§ **WHAT TO PRODUCE**: In the comments about Metro trains, coming up from which tracks is there said to be "no way to distinguish the 6 from 8"?
===== TEXT
56 Comment

  • SSDD

  • SSDD agreed. Last night sucked. So sick of people who will practically take a running jump into a completely packed car, even thought there’s 3 more trains on the board within the next few minutes.
    Also, given that I think there are zero 8 car trains in the system right now (all 4000s out, both 7000s out), they need badly to put up some temporary signage in the big stations. There were huge gaggles of tourists waiting at the end of the platforms at GP with no chance of ever getting on a train unless they walked forward.

    • Is that Metro’s fault though? There is a screen with the upcoming trains and how many cars they are. Letting one 6 car train pass them by is fine, but by that point they should know where it stops on the platform.

      • Actually, yes. Good luck with that on the Shady Grove bound platform at GP based on where the only PID is located. I test consistently at 20/15 both eyes, yet coming up from the Green/Yellow tracks there’s no way to distinguish the 6 from 8.
==========
===== DATASET EXCERPT
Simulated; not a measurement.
{"formula": "La3Rh2Al4", "space_group": "C2/m", "property": "relaxed structure and formation energy", "method": {"name": "r²SCAN", "program": "dft", "known_error": "On alloys and other crystals with few anions or none in our tests, it missed measured formation enthalpies by 0.05 eV per atom and volumes by 1.5% on average. Its competing phases and elements may have used any of our builds. Put on one zero, their energies agreed within 0.13 meV per atom in nine of ten, but about one magnetic run in fifty ended in another state."}, "notes": ["A learned potential took the relaxation's first steps, and DFT finished it. No distortion of lower symmetry was looked for, except any that an order of spins or orbitals brings, so the crystal may be unstable against one.", "The hull is built from a list of measured and predicted phases of these elements, in the same method. Most of those were relaxed by a learned potential and then loosely by DFT, which in a few left the potential's cell as it was.", "In our tests the cohesive energies of 22 transition metals missed by 0.4 eV per atom on average, and a compound carries its elements' errors in proportion.", "The states at the Fermi level are averaged over about 0.1 eV.", "A label such as La1 counts that element's sites, in the structure's order.", "The formation energy is relative to double hcp La, fcc Rh and fcc Al.", "Our list of phases has no other structure of this formula, so none was compared."], "values": {"formation_energy_eV_per_atom": -0.686, "energy_above_hull_meV_per_atom": 79, "cohesive_energy_eV_per_atom": 4.8, "band_gap_eV": 0.0, "states_at_fermi_level_per_eV_per_atom": 0.67, "unenhanced_sommerfeld_coefficient_mJ_per_K2_per_mol_of_atoms": 1.58, "density_g_per_cm3": 5.89, "volume_Å3_per_atom": 22.88, "magnetic_order": "none", "dimensions_of_bonding": 3, "is_polar": false, "nearest_neighbours_Å": {"Rh–Al": 2.47, "La–Rh": 3.04, "La–Al": 3.26}, "neighbours": {"La1": "8 Al (2 at 3.26, 4 at 3.28 and 2 at 3.49 Å) and 4 La at 3.73 Å", "La2": "4 Rh (1 at 3.04, 1 at 3.14 and 2 at 3.33 Å), 8 Al at 3.28 to 3.36 Å and 3 La (2 at 3.73 and 1 at 3.74 Å)", "Rh": "4 Al (1 at 2.47 and 3 at 2.49 Å), 4 La (1 at 3.04, 1 at 3.14 and 2 at 3.33 Å) and 2 Rh at 3.22 Å", "Al1": "3 Rh at 2.49 Å, 1 Al at 3.05 Å and 6 La (3 at 3.33, 2 at 3.36 and 1 at 3.49 Å)", "Al2": "1 Rh at 2.47 Å, 2 Al at 2.91 Å and 6 La (1 at 3.26, 3 at 3.28 and 2 at 3.30 Å)"}, "lowest_mixture_of_other_formulas": [{"formula": "La3Rh3Al4", "space_group": "Pnma", "share_of_atoms": 0.556, "formation_energy_eV_per_atom": -0.857, "structure_is_from": "OQMD"}, {"formula": "LaAl", "space_group": "Cmcm", "share_of_atoms": 0.222, "formation_energy_eV_per_atom": -0.466, "structure_is_from": "the Materials Project"}, {"formula": "LaRhAl2", "space_group": "Cmcm", "share_of_atoms": 0.222, "formation_energy_eV_per_atom": -0.837, "structure_is_by_analogy": true}], "energy_above_that_mixture_meV_per_atom": 79}, "structure": {"cell": {"a": 10.751, "b": 4.622, "c": 8.415, "beta": 99.95}, "sites": [["La", "2a", 0, 0, 0], ["La", "4i", 0.3948, 0, 0.2982], ["Rh", "4i", 0.3089, 0, 0.6242], ["Al", "4i", 0.1143, 0, 0.4148], ["Al", "4i", 0.2831, 0, 0.9103]], "relaxed_in": "r²SCAN", "before_relaxation": {"source": "a calculated one from the Alexandria database", "space_group": "C2/m", "cell": {"a": 10.704, "b": 4.637, "c": 8.442, "beta": 100.35}, "sites": [["La", "2a", 0, 0, 0], ["La", "4i", 0.3923, 0, 0.2976], ["Rh", "4i", 0.3098, 0, 0.6253], ["Al", "4i", 0.1108, 0, 0.414], ["Al", "4i", 0.2838, 0, 0.9123]]}}, "notes_on_the_results": {"notes": ["No lower state came from starting with parallel or opposed spins. The first, coarse run had moments, which died in the relaxation."]}, "run_times": {"relaxation_and_ground_state": ["The learned potential PET-MAD, first guess at the structure, which DFT may not use (9 atoms): 15 s on 4 vCPUs (AMD EPYC).", "r²SCAN single point, 3 runs (9 atoms): from 12 s (180 k-points, light settings) to 21 s (50 k-points, spin-polarised) on 4 vCPUs, summing to 46 s.", "r²SCAN single point, 8 runs: from 7 s (9 atoms, 180 k-points, spin-polarised, light settings) to 29 s (18 atoms, 96 k-points, spin-polarised, light settings) on 16 vCPUs (AMD EPYC), summing to 2.4 min.", "r²SCAN relaxation, 2 runs (9 atoms, 200 k-points, spin-polarised): 29 s (6 steps) and 33 s (7 steps) on 16 vCPUs (AMD EPYC).", "r²SCAN single point with band energies (9 atoms, 240 k-points, bands at 324 k-points): 17 s on 16 vCPUs (AMD EPYC).", "Together these used 64 vCPU-minutes."]}}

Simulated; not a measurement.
{"material": "amorphous Ti₃₀Nb₂₆Ta₂₄Bi₂₀ oxide", "nominal_atomic_percent": {"Bi": 6.35, "Nb": 8.25, "O": 68.25, "Ta": 7.62, "Ti": 9.52}, "how_its_cells_were_made": "The learned potential PET-MAD-S 1.6 cooled 6 melts of about 99 atoms (starting temperature 3600 to 4400 K) at 78 to 98 K/ps, with its pressure corrected to DFT's, to 45% of their starting temperature, and then to 300 K in a few ps. VASP, in r²SCAN+rVV10 without spin, then relaxed each glass's atoms and volume at 0 K. Springs kept the hot anions from pairing. So fast a quench leaves more disorder than a real glass has, and the composition may really crystallise or unmix.", "cell": "Number 1 of 6. One cell's values scatter about the glass's.", "atoms_in_the_cell": {"Bi": 6, "Nb": 8, "O": 69, "Ta": 8, "Ti": 10}, "structure": {"method": "A learned potential's quench, last relaxed in r²SCAN+rVV10 by our DFT code.", "cubic_cell_side_angstrom": 11.052, "positions_angstrom": {"Bi": [[2.13, 3.69, 10.83], [2.48, 7.84, 1.2], [8.18, 4.85, 7.32], [1.79, 8.66, 8.47], [6.07, 9.55, 0.72], [10.65, 2.14, 8.43]], "Nb": [[6.92, 1.25, 9.48], [9.78, 9.83, 10.25], [4.46, 3.41, 7.52], [4.89, 6.58, 10.33], [8.88, 2.99, 0.77], [2.07, 5.92, 5.18], [0.24, 10.63, 2.47], [11.0, 5.35, 2.55]], "O": [[5.33, 6.88, 5.79], [3.11, 4.91, 6.43], [9.42, 2.68, 10.1], [3.21, 6.16, 0.04], [10.44, 3.94, 1.32], [7.57, 4.28, 1.24], [10.85, 10.67, 0.61], [5.7, 10.85, 10.0], [6.39, 9.24, 5.63], [1.63, 6.58, 8.72], [5.36, 5.51, 2.01], [4.39, 8.38, 0.15], [7.29, 7.11, 3.96], [4.81, 10.95, 2.07], [8.82, 6.87, 6.51], [0.67, 5.37, 6.39], [4.61, 2.53, 5.75], [6.59, 0.76, 4.7], [8.93, 1.38, 1.68], [1.69, 4.71, 3.63], [5.23, 8.38, 3.12], [4.13, 10.6, 4.88], [2.22, 0.18, 1.35], [5.26, 2.64, 2.66], [5.48, 4.77, 10.5], [0.24, 6.7, 4.27], [3.22, 0.97, 7.39], [8.65, 5.75, 9.38], [0.11, 8.69, 6.93], [1.44, 8.8, 10.67], [3.05, 1.53, 3.75], [7.18, 10.36, 2.84], [6.23, 0.21, 7.53], [8.14, 1.73, 8.11], [8.69, 4.94, 5.01], [2.1, 2.79, 1.95], [5.22, 2.08, 8.72], [9.64, 10.4, 3.13], [7.2, 8.03, 8.12], [9.15, 1.15, 5.03], [9.71, 8.58, 4.97], [9.05, 8.41, 0.15], [8.33, 10.94, 10.06], [6.89, 2.28, 11.01], [9.82, 3.34, 6.77], [4.31, 9.46, 7.55], [1.65, 2.33, 5.59], [1.34, 1.76, 10.24], [10.61, 3.55, 3.88], [1.43, 10.46, 5.5], [3.12, 10.72, 9.69], [2.15, 7.76, 5.69], [1.04, 9.14, 3.22], [4.67, 7.04, 8.55], [0.88, 6.26, 1.34], [6.63, 7.35, 10.73], [0.28, 10.5, 9.2], [5.93, 4.69, 4.45], [7.35, 2.81, 5.99], [9.4, 6.24, 2.65], [4.09, 2.6, 0.41], [7.85, 2.69, 3.52], [5.76, 4.57, 7.59], [9.59, 8.49, 8.83], [3.55, 6.39, 3.9], [0.49, 3.99, 8.92], [8.71, 10.38, 6.88], [3.09, 3.92, 8.77], [0.4, 1.2, 3.33]], "Ta": [[1.37, 2.77, 3.75], [9.0, 6.77, 4.5], [6.07, 2.85, 4.47], [5.62, 8.11, 7.11], [3.7, 1.44, 1.89], [2.76, 0.68, 5.58], [5.39, 6.43, 3.72], [5.71, 9.98, 4.06]], "Ti": [[5.79, 3.93, 1.04], [8.29, 0.72, 3.37], [9.18, 3.06, 5.01], [9.3, 8.69, 6.93], [1.58, 0.01, 10.59], [7.61, 0.77, 6.51], [1.62, 5.02, 7.91], [8.22, 7.38, 9.73], [4.44, 0.02, 8.45], [0.65, 8.65, 5.09]]}}, "density": {"method": "The volume that VASP's r²SCAN+rVV10 gave after the learned potential's quench.", "known_error": "It was 4% from the measured density (root mean square) in 45 oxide glasses and dense films.", "g_per_cm3": 6.18}, "thermal_conductivity": {"method": "Calculated by the harmonic theory of Allen and Feldman, in r²SCAN+rVV10 without spin, by our plane-wave PAW DFT code. That relaxed the cell's atoms again at its volume, to 0.003 eV/Å, and found its force constants by perturbation theory, at 500 eV and Γ. They were interpolated to 4×4×4 wavevectors, with the long-ranged forces of the Born charges. A mode's diffusivity sums its couplings to the others by the heat flux, and we gave that sum's delta function a Gaussian's standard deviation of 1.1 meV, which is four spacings of the lower half of the modes. The modes have Bose–Einstein statistics, and the structure is frozen at every temperature. Anharmonicity, the long free paths of sound waves, any electrons' heat and a film's interfaces are left out.", "known_error": "It usually reads low, and it failed its check on films. For about 55 bulk oxide glasses at room temperature, it gave a median 0.8 of the measured value, and 0.65 to 1.1 for eight in ten. About a quarter of those were measured as diffusivities, which we multiplied by our own heat capacities. For 19 oxide and nitride films the median was 0.8 too, but that range was 0.5 to 1.6, and it predicted the changes between one laboratory's films no better than assuming none. In–Zn and In–Ga–Zn oxides read 0.45 to 0.75, and no oxide of Hf or Zr could be checked. Other temperatures are nearly unchecked, and the cold values can be much lower still, as Si₃N₄'s was at 100 K.", "cautions": ["Some of these results are doubtful; see the notes after them."], "at_300_k_w_per_m_k": 0.764, "along_x_y_and_z_at_300_k_w_per_m_k": [0.775, 0.774, 0.743], "by_temperature_w_per_m_k": {"100 K": 0.385, "150 K": 0.53, "200 K": 0.634, "250 K": 0.71, "300 K": 0.764, "400 K": 0.833, "500 K": 0.873, "600 K": 0.897}, "notes_on_the_results": {"cautions": ["In this cell, some interpolated modes away from Γ are imaginary, and are left out."]}}, "dielectric_response": {"method": "Perturbation theory in r²SCAN+rVV10 by our DFT code, on a shifted 2×2×2 mesh, with the ions' part from the harmonic modes at Γ. One soft mode can dominate that part in a cell.", "known_error": "These weren't themselves checked against measurements. In 356 oxide cells both constants were a median 2% above those of a method in VASP, whose static constant erred by about 25% against measured oxides. That one was 1.6 to 1.8 times too high for five of nine films with much La or Zr, and only 0.4 to 0.6 of the four highest measured constants, those of Nb₂O₅, SrTa₂O₆, LaLuO₃ and a bismuth borate.", "electronic_dielectric_constant": 5.02, "static_dielectric_constant": 30.7, "mean_born_charges_e": {"Bi": 4.67, "Nb": 6.05, "O": -2.61, "Ta": 6.46, "Ti": 5.19}}, "run_times": ["r²SCAN+rVV10 relaxation, perturbation theory with a field and Allen–Feldman sums in our DFT code (101 atoms): 731 s on 16 vCPUs (AMD EPYC)."]}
==========
§ **YOUR SOLUTION**: The Green/Yellow tracks.